RS: Many long-term investors, retail investors and small miners who used to mine at home as a hobby or for profit fear that the industrialization of mining and Wall Street’s move into cryptocurrencies is going to damage what Bitcoin stands for and dilute the movement. Do you believe the Bitcoin revolution is being co-opted?
EL: Yes, well, you’re right. I mean, first of all, we believe in Bitcoin. We believe in decentralization as well. Since we haven’t discussed in detail the technologies, when I mentioned our Canaan Avalon, when we produce our machines, the normal air cooling system consumes power less than 3,500 watts.
We are not like the other companies that develop containers for order. The big companies produce machines that consume over 6,500 watts. These companies are developing machines that are not for retail miners. We are sticking to the start of the culture, and decentralization is at its core. If you’re looking at our machines, we are focusing on individual machines. Each machine must consume less than 3,500 watts, which means that every individual at home can mine in their house, garage or in their kitchen. You buy one or 10. That depends on your cost of electricity and such, but the machine is decentralized. You don’t necessarily have to be mining with big companies assembling in a huge mining site or under a huge infrastructure of containers.
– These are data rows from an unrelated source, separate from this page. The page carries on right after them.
{"compound": "Ir(C2H4)2Cp adsorbed on Al/Ir-terminated IrAl(110)", "method": "detailed balance with unit sticking on optB88-vdW//rev-vdW-DF2", "remark": "the same calculation in rev-vdW-DF2 missed its lab check on binding energies", "base-10 logarithm of the desorption rate constant in s⁻¹ at 200 °C": 10.5, "base-10 logarithm of the desorption rate constant in s⁻¹ at 300 °C": 11.7, "base-10 logarithm of the desorption rate constant in s⁻¹ at 400 °C": 12.4}
{"compound": "CH3F adspecies on the Al termination of CuAl2(001) (theta phase)", "method": "detailed balance with unit sticking on rev-vdW-DF2", "remark": "this method missed its lab check on binding energies", "base-10 logarithm of the desorption rate constant in s⁻¹ at 200 °C": 12.3, "base-10 logarithm of the desorption rate constant in s⁻¹ at 300 °C": 12.6, "base-10 logarithm of the desorption rate constant in s⁻¹ at 400 °C": 12.7}
{"compound": "BH2OC(CH3)(CHC(CH3)(O)) on Mo(321)", "method": "detailed balance with unit sticking on r2SCAN+rVV10//rev-vdW-DF2", "remark": "the same calculation in rev-vdW-DF2 missed its lab check on binding energies", "base-10 logarithm of the desorption rate constant in s⁻¹ at 200 °C": -24.8, "base-10 logarithm of the desorption rate constant in s⁻¹ at 300 °C": -17.1, "base-10 logarithm of the desorption rate constant in s⁻¹ at 400 °C": -11.7}
{"compound": "MoCl4 on Si-terminated tetragonal MoSi2(112)", "method": "detailed balance with unit sticking on rev-vdW-DF2", "remark": "this method missed its lab check on binding energies", "base-10 logarithm of the desorption rate constant in s⁻¹ at 200 °C": -10.2, "base-10 logarithm of the desorption rate constant in s⁻¹ at 300 °C": -5.4, "base-10 logarithm of the desorption rate constant in s⁻¹ at 400 °C": -2.0}
{"compound": "adsorbed cyclo[C(CH2CH3)CH2CH2CH2CH] on the Ni-terminated δ-Ni2Si(100) surface (axes b < a < c)", "method": "detailed balance with unit sticking on rev-vdW-DF2", "remark": "this method missed its lab check on binding energies", "base-10 logarithm of the desorption rate constant in s⁻¹ at 200 °C": 1.2, "base-10 logarithm of the desorption rate constant in s⁻¹ at 300 °C": 4.2, "base-10 logarithm of the desorption rate constant in s⁻¹ at 400 °C": 6.3}
{"compound": "cyclo-CH2CH2CH2CH2CH2CH2CH2CH2_ads at the Rh(211) surface", "method": "detailed balance with unit sticking on rev-vdW-DF2", "remark": "this method missed its lab check on binding energies", "base-10 logarithm of the desorption rate constant in s⁻¹ at 200 °C": 6.2, "base-10 logarithm of the desorption rate constant in s⁻¹ at 300 °C": 8.0, "base-10 logarithm of the desorption rate constant in s⁻¹ at 400 °C": 9.2}
{"compound": "SiI2 adsorbed on the Ni/Si-terminated NiSi(111) surface", "method": "detailed balance with unit sticking on optB88-vdW//rev-vdW-DF2", "remark": "the same calculation in rev-vdW-DF2 missed its lab check on binding energies; the surface itself rearranges; a bond is so stretched that an adsorbate may be little more than its pieces; some starts fell apart, so it may be short-lived", "base-10 logarithm of the desorption rate constant in s⁻¹ at 200 °C": -10.0, "base-10 logarithm of the desorption rate constant in s⁻¹ at 300 °C": -5.3, "base-10 logarithm of the desorption rate constant in s⁻¹ at 400 °C": -2.0}
{"compound": "CH3I_ads on iridium (111)", "method": "detailed balance with unit sticking on r2SCAN+rVV10//rev-vdW-DF2", "remark": "the same calculation in rev-vdW-DF2 missed its lab check on binding energies", "base-10 logarithm of the desorption rate constant in s⁻¹ at 200 °C": 2.6, "base-10 logarithm of the desorption rate constant in s⁻¹ at 300 °C": 4.8, "base-10 logarithm of the desorption rate constant in s⁻¹ at 400 °C": 6.3}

Simulation summary

- ordered Al0.125In0.25Ga0.625As in #8: DFT-LDA (remark: doubtful: the gap is so narrow that the bands may be inverted) effective mass of electrons 0.02 m₀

First-principles data

[a hybrid's calculation of manganese's light (HSE06 ΔSCF on r2SCAN+U's structure, scaled to measurement)] m-lithium zirconate: Mn⁴⁺ R-line energy = 1.85 eV
[a hybrid's calculation of manganese's light (HSE06 ΔSCF on r2SCAN+U's structure, scaled to measurement)] Al(OH)2Cl·2H2O (C2/c): Mn⁴⁺ R-line energy = 1.74 eV
[a hybrid's calculation of manganese's light (HSE06 ΔSCF on r2SCAN+U's structure, scaled to measurement)] LiCa3SbO6 (R-3c): Mn⁴⁺ R-line energy = 1.78 eV
[a hybrid's calculation of manganese's light (HSE06 ΔSCF on r2SCAN+U's structure, scaled to measurement)] Y2GaTaO7 (Imma): Mn⁴⁺ R-line energy = 1.83 eV
[a hybrid's calculation of manganese's light (HSE06 ΔSCF on r2SCAN+U's structure, scaled to measurement)] NaRa3SbO6 (R-3c), ion: Mn4+: Mn⁴⁺ R-line energy = 1.89 eV
[a hybrid's calculation of manganese's light (HSE06 ΔSCF on r2SCAN+U's structure, scaled to measurement)] KTa(BO3)2 (R-3): Mn⁴⁺ R-line energy = 1.81 eV
[a hybrid's calculation of manganese's light (HSE06 ΔSCF on r2SCAN+U's structure, scaled to measurement)] Li2MgZrO4 (P2/c): Mn⁴⁺ R-line energy = 1.85 eV
[a hybrid's calculation of manganese's light (HSE06 ΔSCF on r2SCAN+U's structure, scaled to measurement)] ilmenite-type sodium niobate (R-3): Mn⁴⁺ R-line energy = 1.79 eV
[a hybrid's calculation of manganese's light (HSE06 ΔSCF on r2SCAN+U's structure, scaled to measurement)] MgAl2O4 spinel (Fd-3m): Mn⁴⁺ R-line energy = 1.89 eV
[a hybrid's calculation of manganese's light (HSE06 ΔSCF on r2SCAN+U's structure, scaled to measurement)] LiMg3NbO6 (C2), ion: Mn4+: Mn⁴⁺ R-line energy = 1.86 eV
[a hybrid's calculation of manganese's light (HSE06 ΔSCF on r2SCAN+U's structure, scaled to measurement)] lanthanum dititanate pyrochlore: Mn⁴⁺ R-line energy = 1.90 eV
[a hybrid's calculation of manganese's light (HSE06 ΔSCF on r2SCAN+U's structure, scaled to measurement)] wolframite indium tantalate: Mn⁴⁺ R-line energy = 1.77 eV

Compound  Functional  Volume [Å³/atom]  lab value
marcasite-type RuAs2  vdW-DF-cx  16.7  volume 16.61 Å³/atom (diffraction)
pyrite-type NiS2  revPBE  15.4  volume 15.24 Å³/atom (135 K, diffraction)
First-principles data

| Compound | Space group | Functional | Remark | ω_max(Γ) [cm-1] |
|---|---|---|---|---|
| Cd₆Au | R-3 | r2SCAN | without LO-TO splitting | 147 |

Simulation summary

According to SOGGA11, CdHg5SSe5 [P3m1] has a formation energy from the elements of -0.31 eV/atom.
According to rev-vdW-DF2, PdNO2F6 [Cmmm] has a formation energy from the elements of -0.93 eV/atom.
According to r2SCAN+rVV10, GaZn5Mn2 [Pbam] has a formation energy from the elements of -0.14 eV/atom.
At the r2SCAN+rVV10 level, In3Au3Ni3Pd [P3m1] (remark: doubtful: it includes the strain energy of another functional's geometry) shows a formation energy from the elements of -0.14 eV/atom.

RS: Is there anything that you want to say to the world? Do you have any personal thoughts you’d like to share?
EL: I think anybody in this industry knows that Bitcoin has a cycle, right? Sometimes the cycle lasts two to three years, sometimes three to six months, or sometimes longer. This time, I believe it will be shorter. Of course, nobody can predict it, but I have more confidence that by the end of the year, the price will be going up slowly. And in the long term, I strongly believe that Bitcoin will have much better growth in terms of price.
This is one thing that I want to tell the industry: Let’s be confident in this industry because this industry has really evolved in terms of mining machine technologies, in terms of infrastructure build-ups, by using green energies, and in terms of a good ratio mix of individual and institutional players. And again, in terms of Bitcoin being ownership, as I mentioned, even you believe it’s a sort of financial asset now.
So, everything for me is growing or evolving toward positive long-term things. I do have strong confidence, and I do want to convey this kind of confidence to people and to the readers of Cointelegraph.
I’m Chinese, and in my language, the Chinese character for crisis is two characters composed in one word, “crisis.” But in fact, you can separate the two characters. One is crisis, and the other is opportunity. In Chinese, we say 危机 (pronounced wei ji). This moment is the moment of 危机 (wei ji). The first character (危) means danger, or crisis, and the second character (机) means opportunity. The Chinese always see crisis in two parts. One is, of course, a crisis, and you have to be alert. You have to be serious. You have to prepare yourself to anticipate this crisis. But we believe in more opportunities during the crisis. There are a lot of opportunities. So, the Chinese word “危机” is always crisis and opportunity.
I do believe this moment is more opportunity than crisis — more opportunities for miners, miner manufacturers, infrastructure builders, energy builders and even traditional financial investors. For me, I look at this time as a time for more opportunities.
This interview has been condensed and edited for greater clarity.